The clock read 3:35 or 3:36. We’re talking a.m. here. My eyes were too bleary to decipher that last digit. It was August 9 or 10. Flashes of lightning illuminated my room reminding me of a psychedelic era strobe light. In the distance thunder growled like a hunger pang. A storm was coming. The 1970 Chicago hit “25 or 6 to 4” echoed in my head.
I looked at the clock again. My eyes were clearer. 3:35. Dammit. Why couldn’t it have been 3:36? I could have used that extra minute of sleep. I stared at the ceiling with eyes closed. I still saw the flashes of white brightness. The thunder pangs crept closer.

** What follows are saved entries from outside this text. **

First-principles data

Task: estimate the rev-vdW-DF2 result for an adatom of Pd on free-standing monolayer 2H-MoS2 (remark: not checked against measurements).
Answer: binding energy of the free neutral atom to the sheet (positive if bound) 2.34 eV

Task: estimate the r2SCAN+rVV10 result for the oxygen adatom defect on an unsupported 2H-WS2 monolayer with 2% in-plane biaxial tensile strain (remark: not checked against measurements).
Answer: binding energy of the free neutral atom to the sheet (positive if bound) 3.30 eV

Simulation summary

| crystal | case | theory | remark | result |
|---|---|---|---|---|
| initially bare Al(110), after adsorbing 8.9 F per nm² | 0.90 nm² cell | r²SCAN+rVV10 | a rebuilt layer, which a real surface needn't reach; from a provisional projection | bond-averaged F–Al ICOHP for added F with 2-fold Al coordination and at least one bonded Al more than 0.6 Å above it -4.83 eV; F–Al bond order ⟨ICOBI⟩ for added F with 2-fold Al coordination and at least one bonded Al more than 0.6 Å above it 0.37 |
| initially bare AlN(10-10), after adsorbing 1.1 HF per nm² | 0.93 nm² cell | r²SCAN+rVV10 | from a provisional projection | mean ICOHP per F-Al bond, added F with 1 Al neighbors -7.66 eV; mean ICOBI per F–Al bond, added F with 1 Al neighbors 0.62 |
| initially bare α-Al2O3(0001), after adsorbing 15.3 HF per nm² | 1.37 nm² cell | r²SCAN+rVV10 | a rebuilt layer, which a real surface needn't reach; from a provisional projection | mean ICOHP per F-Al bond, added F with 2 Al neighbors -5.10 eV; mean ICOBI per F–Al bond, added F with 2 Al neighbors 0.35 |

Simulation summary

formula & symmetry & system & method & result & measured \\
\hline
NbSSe & R3m, no. 160 & on the lattice of MoSSe & PBE+D3(BJ) & density of states within about 0.2 eV of the Fermi level 0.851 states/eV per atom; mean Fermi velocity 2.397 10⁵ m/s; shear modulus (Hill average) 33.05 GPa; Young's modulus (Hill average) 85.25 GPa; elastic constant C11 204.6 GPa; elastic constant C12 72.23 GPa & - \\
NbRu & R-3m & - & DFT-PBEsol & density of states within about 0.2 eV of the Fermi level 1.243 states/eV per atom; mean Fermi velocity 4.317 10⁵ m/s; energy relative to the CsCl type structure 223.4 meV/atom & - \\
NbTaW2Mo4 & R-3m & - & PBE+SOC & density of states within about 0.2 eV of the Fermi level 0.468 states/eV per atom & - \\
ordered AlTe₀.₂₅Se₀.₂₅S₀.₅ & Fmm2, no. 42 & - & DFT-PBE & density of states within about 0.2 eV of the Fermi level 0.085 states/eV per atom & - \\
NbTiS₄ & P4̄m2, no. 115 & - & DFT-PBE & density of states within about 0.2 eV of the Fermi level 0.671 states/eV per atom; spin polarisation near the Fermi level 92.44 %; largest spin moment on one atom 0.552 μB & - \\
MoVP₂ & P3m1, no. 156 & - & DFT-PBE & density of states within about 0.2 eV of the Fermi level 0.557 states/eV per atom & - \\
Pt₅PdGe₃ & Amm2, no. 38 & +1.8% shear strain between [100] and [001] & revPBE & density of states within about 0.2 eV of the Fermi level 0.214 states/eV per atom & - \\
cubic perovskite SRO & - & - & DFT-PBE & density of states within about 0.2 eV of the Fermi level 0.446 states/eV per atom; spin polarisation near the Fermi level -4.41 %; largest spin moment on one atom 1.005 μB & SrRuO3 (Pnma): ordered moment = 1.4 μB (for Ru, neutron powder diffraction) \\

r2SCAN meta-GGA run on Si-doped Σ3 (112)[1-10] symmetric tilt grain boundary of fcc Ir, one solute atom per 0.72 nm² (remark: this method missed its lab check) finished: minimum segregation energy over all sites, relative to a substitutional site in bulk Ir (negative if bound) = -0.50 eV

Drip. Drip. Drip. Rain had joined its partners. It now was a meteorological version of the Three Magi bearing gifts. Electricity. Drums. Water. Drip drip. Drip drip. Drip drip. Drip drip drip. Drip drip drip. Drip drip drip. Drip drip drip. DRIP DRIP DRIP DRIP DRIP DRIP DRIP DRIP DRIP. DRIP DRIP DRIP DRIP DRIP DRIP DRIP DRIP.

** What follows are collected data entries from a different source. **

First-principles data

crystal & symmetry & system & functional & remark & result \\
\hline
bixbyite Sc2O3 & - & interstitial Au (Au_i) diffusion, 1- charge state & DFT-HSE06 & In r2SCAN a form with the displaced host atom further from the guest, or the host further rearranged, lies up to 0.8 eV below the lowest compact form & migration barrier for 3D percolation 1.51 eV \\
CuS2 & Pa-3 & (100) surface, ending in S over Cu & DFT-r2SCAN & - & E_surf 0.28 J/m^2 \\
(GaxAl1−x)2O3 (x = 0.896) & R-3c & disordered solid solution & DFT-HSE06 & - & computed band gap 4.87 eV \\
chalcopyrite MgSnSb2 & - & (001) surface, terminated by half a plane of Sb, with MgSn beneath & r2SCAN+rVV10 & - & E_surf 0.66 J/m^2 \\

Calculated properties

compound	symmetry	case	functional	lowest optical phonon at the zone centre (negative if imaginary) [cm⁻¹]
orthorhombic CdZn2S2Se	C222, orthorhombic	+1.5% biaxial strain in the (001) plane, other dimensions held	HSE06	36.39
CuIn2AsTe2	I-4m2	-	PBEsol	41.43
hexagonal aluminium monosulfide	P63/mmc, hexagonal	at 6 GPa	PET-OMAD-S+D3(BJ) (machine-learned potential)	62.20
Hg5SSeTe3	R3m	-1% uniaxial strain along [0001]	r²SCAN	12.36
cubic Cr2Co	Fd-3m, cubic	-1.5% biaxial strain in the (111) plane	PET-MAD-S 1.6 (machine-learned potential)	134.7
Fr2TlGaCl6	Fm-3m	-	PET-MAD-S 1.6+D3(BJ) (machine-learned potential)	38.17
Sn3SeS5	R3	-	HSE06+D3(BJ)	72.79
orthorhombic Cs2Ag2TiSe4	C222, orthorhombic	-	MACE-MPA-0 (machine-learned potential)	24.20
B2 AuMg	-	+2.25% biaxial strain in the (001) plane	AM05+SOC	201.3
trigonal Ga3NAs2	P3m1, trigonal	+1.2% biaxial strain in the (10-10) plane	r²SCAN	59.38
orthorhombic V5Cu	Cmmm, orthorhombic	-	r²SCAN	142.1
In2Al	C2/m	-	PBEsol	42.93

Computed values

Crystal & Symmetry & Case & Theory & Result \\
\hline
A-site-ordered perovskite Mn4Cu3YO12 & Im-3 & - & r2SCAN+U & ⟨V_Bader⟩(Y) 11.4 Å^3; ⟨V_Bader⟩(Cu) 9.4 Å^3; ⟨V_Bader⟩(Mn) 6.7 Å^3; ⟨V_Bader⟩(O) 10.4 Å^3 \\
GaInNa2F6 & R3 & - & r2SCAN & electron occupation of the 4p subshell per gallium atom 0.6; VBM-referenced center of mass of the occupied Ga 4p partial DOS -5.23 eV; electron occupation of the 2p subshell per fluorine atom 5.6; VBM-referenced center of mass of the occupied F 2p partial DOS -3.90 eV \\
CeLaH4 & P4/mmm & - & r2SCAN & ⟨V_Bader⟩(La) 24.1 Å^3; ⟨V_Bader⟩(Ce) 23.3 Å^3; ⟨V_Bader⟩(H) 10.2 Å^3 \\
Y4SnCBi & Cmcm & - & r2SCAN & real part of the dielectric constant at a wavelength of 633 nm 8.9; absorptive part ε2 of the complex permittivity for 633 nm light 12 \\
TaMn2O5 & Cmcm & - & r2SCAN+U & V/N 12.7 A^3/atom \\
La2PSe & Pmmn & - & r2SCAN+rVV10 & ⟨V_Bader⟩(La) 22.9 Å^3; ⟨V_Bader⟩(P) 32.4 Å^3; ⟨V_Bader⟩(Se) 33.3 Å^3 \\
La4Se3S & Cmmm & - & r2SCAN+rVV10 & EF-referenced center of mass of the occupied S 3p partial DOS -4.76 eV \\
Ir5Ac2B4 & Fmmm & Ir-193 Mossbauer data & r2SCAN & site-averaged isomer shift δIS (rel. to Ir metal) 0.18 mm/s \\
Bi6FeTi4O18 & Fmm2 & - & HSE06 & computed smallest direct band-gap energy Eg,dir 1.18 eV \\
K5Ti2S6 & C2/c & - & r2SCAN+rVV10 & heat of formation -1.58 eV/atom \\
Ni2ErB2 & C2/c & - & r2SCAN & DOS at EF 0.45 per eV per atom \\
RuScSr2O6 & Fm-3m & - & r2SCAN & mass per unit volume 5.45 g cm⁻³ \\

First-principles data

r2SCAN-D4//ωB97X-D3(BJ) run on homogeneous gas reaction BBr3 + SiCl3 → BBr2 + SiBrCl3 (abstraction route) (remark: the same calculation in ωB97M-V missed its lab check on activation energies) finished: enthalpy of activation at 298 K (doublet pathway, from separated reactants) = 36.7 kJ mol⁻¹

formula  space group  case  theory  remark  result  expt.
SbScTe  No. 129  lattice fixed to that of ScSbSe  DFT-r2SCAN  -  resistivity from phonons at 300 K (in the basal plane) 10.65 μΩ cm; resistivity from phonons at 300 K (along c) 82.93 μΩ cm; electron-phonon coupling constant λ 0.316; electrons' mean free path at 300 K 11.90 nm  -
Al3Co4La  No. 166  lattice fixed to that of LaPt4Al3  DFT-r2SCAN  -  density of states within about 0.2 eV of the Fermi level 1.092 states/eV per atom  -
Sc2InN3  P-3m1  +1% uniaxial strain along [0001]  DFT-PBEsol  -  energy relative to the unstrained cell 1.174 meV/atom; uniaxial stress, positive in tension 3.442 GPa  -
ZnCN2  I-42d  at 2 GPa  DFT-r2SCAN  -  volume 12.6 Å³ per atom  ZnCN2 (I-42d) at ambient pressure: volume 13.16 Å³/atom (293 K, diffraction)
GeTa2  No. 140  lattice fixed to that of Hf2Ge  DFT-PBEsol  -  density of states within about 0.2 eV of the Fermi level 0.688 states/eV per atom; Drude plasma energy (mean over directions) 3.335 eV; Drude plasma energy (in the basal plane) 2.965 eV; Drude plasma energy (along c) 3.973 eV; resistivity times mean free path, ρλ (mean over directions) 16.34 10⁻¹⁶ Ω m²; resistivity times mean free path, ρλ (in the basal plane) 19.07 10⁻¹⁶ Ω m²  -
Ag2GaInSe2Te2  No. 5  (001)-plane biaxial strain: +2%  PET-OMAD-S+D3(BJ) (machine-learned potential)  -  lowest optical phonon at the zone centre (negative if imaginary) 17.39 cm⁻¹  -
AsCdP  No. 24  -  DFT-HSE06  -  theoretical smallest direct gap 1.774 eV  -
lithium tetraselenophosphate  No. 31  -  GW (G0W0 from HSE06)  -  theoretical band gap 3.79 eV  -
BiMg4N6Sb  No. 8  -  DFT-r2SCAN  -  static dielectric constant 10.0  -
HfIr2Si2  No. 139  -  SCAN  doubtful: it includes the strain energy of another functional's geometry  formation energy -0.95 eV per atom  -
Hf3Se5Te3W  No. 156  -  rVV10  -  lowest optical phonon at the zone centre (negative if imaginary) 15.45 cm⁻¹  -
half-Heusler BiDyPd  -  -  PET-OMat-S (machine-learned potential)  not the ground state  lowest optical phonon at the zone centre (negative if imaginary) 112.7 cm⁻¹  -
AlNbTaTi  No. 216  -  HSE03  -  theoretical band gap 0.00 eV  -
rutile vanadium dioxide  No. 136  -  PBEsol+DMFT  -  largest lasting moment of a d shell in the paramagnet 0.647 μB; largest instantaneous moment of a d shell 1.572 μB; mass enhancement of the quasiparticles 2.012  -
HfN4Ti2Zr  No. 139  -  DFT-PBEsol  -  density of states within about 0.2 eV of the Fermi level 0.397 states/eV per atom; shear modulus (Hill average) 180.2 GPa; Young's modulus (Hill average) 445.4 GPa; elastic constant C11 613.9 GPa; elastic constant C12 112.7 GPa; elastic constant C13 113.1 GPa  -
Ba2CdO6W  No. 87  -  DFT-PBEsol  -  elastic constant C33 215.2 GPa; elastic constant C44 27.77 GPa; Poisson's ratio (Hill average) 0.357; longitudinal speed of sound in a polycrystal 4.936 km/s; transverse speed of sound in a polycrystal 2.325 km/s; elastic Debye temperature 320.0 K  -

When neutral gallium on the phosphorus site (next to 4 Ga) in InGa2Al3P6 [P3m1, No. 156] (48-atom supercell, referenced to the pure elements) is calculated with DFT (PBEsol) (remark: doubtful), the defect formation energy is 2.15 eV.

When the NbW (0 1 0) surface [Amm2, No. 38] (d_slab = 9.6 Å) is calculated with hybrid DFT (HSE06), the theoretical band gap is 0.00 eV.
Within DFT-PBEsol, Na4ZrCO6 (C2) is found to have a theoretical minimum direct band gap of 3.527 eV.

Within DFT-PBE, In$_{2}$Sc$_{2}$YN$_{5}$ (R3m, rhombohedral) is found to have an effective mass of electrons of 0.56 m0.

Within WC, WTaS$_{2}$Se$_{2}$ (P3m1, trigonal) is found to have a theoretical band-gap energy of 0.0 eV.

ordered In$_{0.5}$Ga$_{0.5}$As (Pmm2, orthorhombic) was studied in DFT-PBE (remark: doubtful: it includes the strain energy of another functional's geometry), where its total energy with respect to the Pmn21-ordered phase equals 5.166 meV atom⁻¹.

Within DFT-PBEsol, orthorhombic beryllium silicon nitride is found to have an effective mass of electrons of 0.47 m0.

baddeleyite-type NbNO (P2$_{1}$/c, monoclinic) (under biaxial strain of -1.5% in the (001) plane) was studied in r2SCAN+rVV10, where its effective mass of electrons equals 0.89 m0.

Within AM05, ordered Sc$_{0.5}$Al$_{0.5}$N (R-3m, rhombohedral) is found to have a bulk modulus of 227 GPa.

Within TPSS, Cr$_{3}$Ti$_{3}$C$_{2}$N$_{4}$ (P3m1, trigonal) is found to have a theoretical band-gap energy of 0.0 eV.

CuNiMn$_{2}$Sb$_{2}$ (R3m, rhombohedral) (under uniaxial strain of +0.8% in the [0001] direction) was studied in DFT-PBEsol, where its mean density of states in a window of roughly ±0.2 eV centred on E$_{F}$ equals 0.391 states/eV per atom, its spin polarisation in the vicinity of the Fermi level equals -3.90 %, its largest local spin magnetic moment μ$_{spin}$ equals 3.858 Bohr magnetons, its strain energy per atom equals 0.402 meV atom⁻¹ and its uniaxial stress σ (positive in tension) equals 1.040 GPa.

manganese aluminum (MnAl) (Pm-3m, cubic) (lattice fixed to that of MnFe) was studied in DFT-PBE, where its mean density of states in a window of roughly ±0.2 eV centred on E$_{F}$ equals 0.926 states/eV per atom, its average Fermi velocity equals 3.038 10⁵ m/s, its spin polarisation in the vicinity of the Fermi level equals -83.28 % and its largest local spin magnetic moment μ$_{spin}$ equals 1.916 Bohr magnetons. Experiment gives unstrained MnAl (τ, P4/mmm) an ordered moment of 1.94 μB (for Mn).

Hg$_{3}$S$_{2}$Te (C2, monoclinic) (under biaxial strain of +3.6% in the (100) plane) was studied in PBE+D3(BJ), where its V/N equals 27 Å³ per atom.

BeCd4Zn3Se8 (Pm) was studied in r2SCAN+D4, where its effective mass of electrons equals 0.14 m0.

RhIr (Pmmm, orthorhombic) (under uniaxial strain of -1% in the [001] direction) was studied in DFT-r2SCAN, where its maximum first-shell bond length around rhodium equals 2.710 Å and its ⟨ε$_{⊥}$⟩ equals 0.234 %.

GeSb$_{2}$Se$_{4}$ (I-4m2, tetragonal) (at 0.5 GPa) was studied in PET-OMAD-S (machine-learned potential), where its V/N equals 25 Å³ per atom.

Al$_{7}$Ni (P-6m2, hexagonal) (under biaxial strain of +1.5% in the (0001) plane) was studied in EAM (force field), where its strain energy per atom equals 2.935 meV atom⁻¹ and its mean in-plane stress σ$_{∥}$ (positive = tensile) equals 1.882 GPa.

An ultrathin sheet of HgSbSe$_{2}$S was studied in DFT-r2SCAN, where its theoretical band-gap energy equals 1.1 eV.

3:42. The thunder crept closer then passed over the mountains behind me. The rain continued roaring. BOOM! Now the thunder was overhead. BOOM! BOOM! I thought of my high school classmate, the consistent football punter and PAT kicker, whose nickname was Boom Boom. BOOM! BOOM! BOOM! BOOM! OK. Enough already. Move on.
I looked toward the window and noticed something unusual. The curtain was not billowing. There was no wind. Odd. Usually strong gusts of wind accompany these storms. BOOM! Boom. Boom Boom! Boom boom…boom. Good. The storm was moving on.
3:48. Well, I’m awake. Not gonna fall back asleep, I thought. Not now anyway. Boom! Boom boom boom. DRIP DRIP DRIP Drip Drip Drip Drip Drip drip drip drip drip drip. 3:53. Drip drip drip. Silence. Drip. Drip. Silence…drip…silence. The storm had passed. Now it was San Juan Cosala’s turn. Or San Antonio Tlayacapan’s. Or maybe one of the tiny nameless towns with its 14 lights across the lake.
The lightning flashes weakened and became flickering. Like paparazzi camera flashbulbs. Who should I pretend to be? Which handsome Hollywood hunk navigating through a gauntlet of photographers? Channing Tatum? Brad Pitt? Idris Elbe? John Legend? A Hemsworth? Beiber? Danny DeVito? The flashes ceased. I stopped smiling and waving. I looked around my room for the limo.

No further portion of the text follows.